8. R#

R is the definitive programming language for data analysis and visualization in academia. But it’s increasingly being used more broadly due to its ease of use and many analysis packages.

8.1. Similarities#

Javascript, Python, and R have similar code structures (Fig. 8.1).

../_images/rgee.png

Fig. 8.1 Javascript, Python, and R code comparison. Adapted from rgee. Note that Python requires additional commands to run Earth Engine.#

It’s similar enough to organize each coding language in your head, almost like learning Spanish and Portuguese. It’s probably better to focus on one or the other. Still, you may find that one language sometimes offers better packages, processes data faster, or is preferred in a particular workplace.

Tip

R has the somewhat annoying symbol for variables or assignment operator of <-. Still, you can quickly create it using the keyboard shortcut Alt/Option and - (Alt and minus sign) in Windows/Mac.

8.2. Installation#

The RStudio desktop IDE is very good and only requires a two-step installation of R and RStudio. The IDE has a terminal, code section, installs packages through search, a variable/file panel, and a preview window showing maps, graphs, or other outputs.

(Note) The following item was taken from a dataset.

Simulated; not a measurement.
{"formula": "Pb5Ge3O11", "space_group": "P3", "property": "the elastic constants, and the bulk, shear and Young's moduli", "method": {"name": "small strains, starting from the crystal as relaxed in BEEF-vdW", "program": "VASP 6.6.1", "run_in": "BEEF-vdW", "as_run": ["VASP strained the relaxed crystal, in BEEF-vdW."], "in_general": "The cell is strained slightly along each independent direction, its atoms are relaxed, and the elastic constants are read from the stresses, in the ground state's own method and magnetic order. The moduli are Hill's means for a dense polycrystal at 0 K. They say how a perfect crystal gives at first, and nothing of when it yields or breaks. Our DFT code, VASP or ABINIT gives the forces and stresses, and our own scripts fit the constants to them. Outside our DFT code they also relax the atoms, and they correct VASP's stress for its cutoff."}, "notes": ["VASP strained the relaxed crystal, in BEEF-vdW."], "structure": {"cell": {"a": 10.512, "c": 11.006}, "sites": [["Pb", "1a", 0, 0, 0], ["Pb", "1a", 0, 0, 0.3248], ["Pb", "1a", 0, 0, 0.6444], ["Pb", "1b", "1/3", "2/3", 0.3275], ["Pb", "1b", "1/3", "2/3", 0.6658], ["Pb", "1b", "1/3", "2/3", 0.9883], ["Pb", "3d", 0.392, 0.0567, 0.5112], ["Pb", "3d", 0.4031, 0.0738, 0.1404], ["Pb", "3d", 0.405, 0.3359, 0.8507], ["Ge", "3d", 0.055, 0.7142, 0.1706], ["Ge", "3d", 0.0505, 0.3252, 0.8307], ["Ge", "3d", 0.0609, 0.7062, 0.4713], ["O", "3d", 0.0234, 0.6212, 0.3187], ["O", "3d", 0.0848, 0.8405, 0.8681], ["O", "3d", 0.1525, 0.521, 0.8289], ["O", "3d", 0.1767, 0.4259, 0.1553], ["O", "3d", 0.1712, 0.1655, 0.4849], ["O", "3d", 0.1916, 0.1475, 0.1625], ["O", "3d", 0.2002, 0.4591, 0.4787], ["O", "3d", 0.2867, 0.0412, 0.6923], ["O", "3d", 0.3602, 0.0958, 0.9398], ["O", "3d", 0.4313, 0.4165, 0.0625], ["O", "3d", 0.4376, 0.4229, 0.5786]], "relaxed_in": "BEEF-vdW", "starting_structure": "a measured one from the Crystallography Open Database"}, "values": {"bulk_modulus_in_GPa": 31, "shear_modulus_in_GPa": 19, "Young's_modulus_in_GPa": 48}, "notes_on_the_results": {"notes": ["Elastic constants in GPa (atoms relaxed under strains of about 1%, x along a and y in the plane of a and b): C₁₁ = 60.3, C₁₂ = 22.8, C₁₃ = 11.4, C₃₃ = 65.6, C₄₄ = 16.8, C₁₄ = 0.3, C₁₅ = −1.5.", "A polycrystal, by Hill's mean: bulk modulus 30.8 GPa, shear modulus 19.4 GPa, Young's modulus 48.1 GPa, Poisson's ratio 0.24."]}, "run_times": {"this_calculation": ["The learned potential PET-OMat, finite-difference Hessian to precondition DFT's relaxation, 5 runs (57 atoms): 25 to 63 s each on 4 vCPUs (AMD EPYC), summing to 4.3 min.", "VASP, BEEF-vdW relaxation in a fixed cell for the elastic constants, 5 runs (57 atoms, 18 k-points): from 27 min (2 steps) to 2.2 h (7 steps) on 32 vCPUs, summing to 7.0 h.", "Together these used 223 vCPU-hours."]}}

If you don’t want to install yet another IDE, you can run R through VS Code with several basic to bespoke options:

  1. Install R from CRAN.

  2. Install the language server in R: ‘install.packages(“languageserver”)’

  3. Go to extensions and install the R Extension Pack by Yuki Ueda. This will install R (the coding language) and R-LSP (provides language support and autocomplete for commands).

  4. Install extra packages such as radian to make R easier to use. See the notes in the R extension in VS Code for additional recommendations, links, and installation instructions. This article is a concise guide for setup.

8.3. EDA#

The R library DataExplorer allows you to perform exploratory data analysis (EDA) on datasets. I’ve adapted this section from a post in datascienceplus.com from Raja 2018.

If you want to fast forward to creating an html report that opens in your browser, run the command create_report() after loading the package library and reading your dataset to a variable.

Tip

Package Installation. If you’re using RSTudio, you can also install packages by going to the packages tab in the Files, Plots, Packages pane (default location lower right), select Packages, Install, and enter the package name in the open window.

Running R Script. You can run each line of code entered by placing the cursor at the comment or line of code you want to run, then clicking the Run button in the upper right of the code pane (default location upper left), or using the control/command enter on your keyboard. You can also highlight an entire block or section of code and run it with the same command.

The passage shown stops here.